JamesM914 Wrote:ManhattanPrepLSAT1 Wrote:This argument's conclusion challenges the notion that the soot causes a certain ailment. Why? Well there are other air pollutants that are in the atmosphere as well. This argument attempts to refute a causal relationship by providing potential alternative causes.
Answer choice (C) works to undermine the argument by providing an example where the ailment and the soot are present, but the other pollutants are not. This challenges the notion that the alternative cause suggested by the argument (other pollutants) could actually be the cause, thereby strengthening the possibility that soot is the cause.
Incorrect Answers
(A) strengthens the argument that the soot is not the cause.

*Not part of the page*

Computed values

When a C atom (in a molecule with no bond to the surface; bonded to 2 O and C) of intact adsorbed acetic acid on hydroxylated α-cristobalite SiO2(101) (single silanols, 4.9 OH/nm²) (coverage = 0.61/nm2) is calculated with r²SCAN ΔSCF on r²SCAN+rVV10 geometries (remark: not checked against measurements; less sure, as electrons probably drifted into a level that the hole pulls down), the C 1s core-electron binding energy shift (ΔCEBE) relative to C bound to 2 O and C in an isolated AcOH molecule is 0.07 eV and the relaxation contribution to the C 1s chemical shift, referenced to carbon bonded to 2 O and one C in the free AcOH molecule is -0.97 eV.

We ran r²SCAN ΔSCF on r²SCAN+rVV10 geometries on a C atom (in C2H6N; bonded to 3 H and N; one of 2 alike) of the adsorbed product of the step SiMe3* → SiMe2* + Me* (earlier: SiMe3(NMe2) dissociates at its bond to NMe2) on Mo(110) (clean surface) (coverage = 0.89/nm2) (remark: not checked against measurements; the product may have lower forms) and found that its C 1s core-electron binding energy shift (ΔCEBE) from C with 3 H and one N as bonded neighbours in an isolated DMATMS molecule, adsorbate-free work function added is -1.11 eV, its C 1s core-level shift in the initial-state approximation, referenced to C bonded to 3 H and N in gaseous Me3SiNMe2 and vacuum-aligned by adding the adsorbate-free surface's work function is 1.60 eV and its screening part of the carbon 1s core-level shift measured from C with 3 H and one N as bonded neighbours in SiMe3(NMe2) vapour (aligned to the vacuum level by adding the adsorbate-free work function) is -2.71 eV.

(B) is out of scope. This answer is expressed as a conditional "if/then" and since we know the "if" part is not true, this relationship doesn't apply. It would take negating the logic of this answer to undermine the argument, but negated logic is not valid.
(D) is too weak. This leaves open the possibility that soot is one of the causally contributing factors.
(E) strengthens the argument by continuing to bring in other potential contributing factors of the ailment.
#officialexplanation
Hmmm no offense but your explanation of why B is wrong doesn't seem right to me. The "if" part could definitely be true. You can't say for sure that it's not true.
Hopefully my below thoughts might help explain why Answer B would need to be false. I am not an LSAT Expert though....
Answer B states, "If the ailment rarely occurs except in cities in which there are large amounts of soot in the air,..."
A premise in the Passage states, "A positive correlation has been found between the amount of soot in the atmosphere of cities and the frequency of a certain ailment among those cities' populations."
What difference do you see here? Answer B's "if" part is going against the premise.
The passage's premise gave us no specification as to how much soot needs to exist in an atmosphere for the correlation to be true (could be large amounts or small amounts).
Answer B is feeding us a contaminated reading of passage. It tries to trick us to interpret the SUFFICIENT scenario the author discusses (yes, Large amounts of soot would correlate with large amounts of the ailment) as a NECESSARY scenario.
Answer B's "if" statement cannot be reasonable true if the premise is also still to be true.
An argument you could make, to have both Answer B and the premise's conditions be true, is that soot too rarely occurs except in cities where there are large amounts of the ailment. aaand that counteracts the other half of that answers: that soot is probably the cause of that ailment--because the truth condition (that soot is rare unless there are large amounts of the ailment) leads us to think otherwise.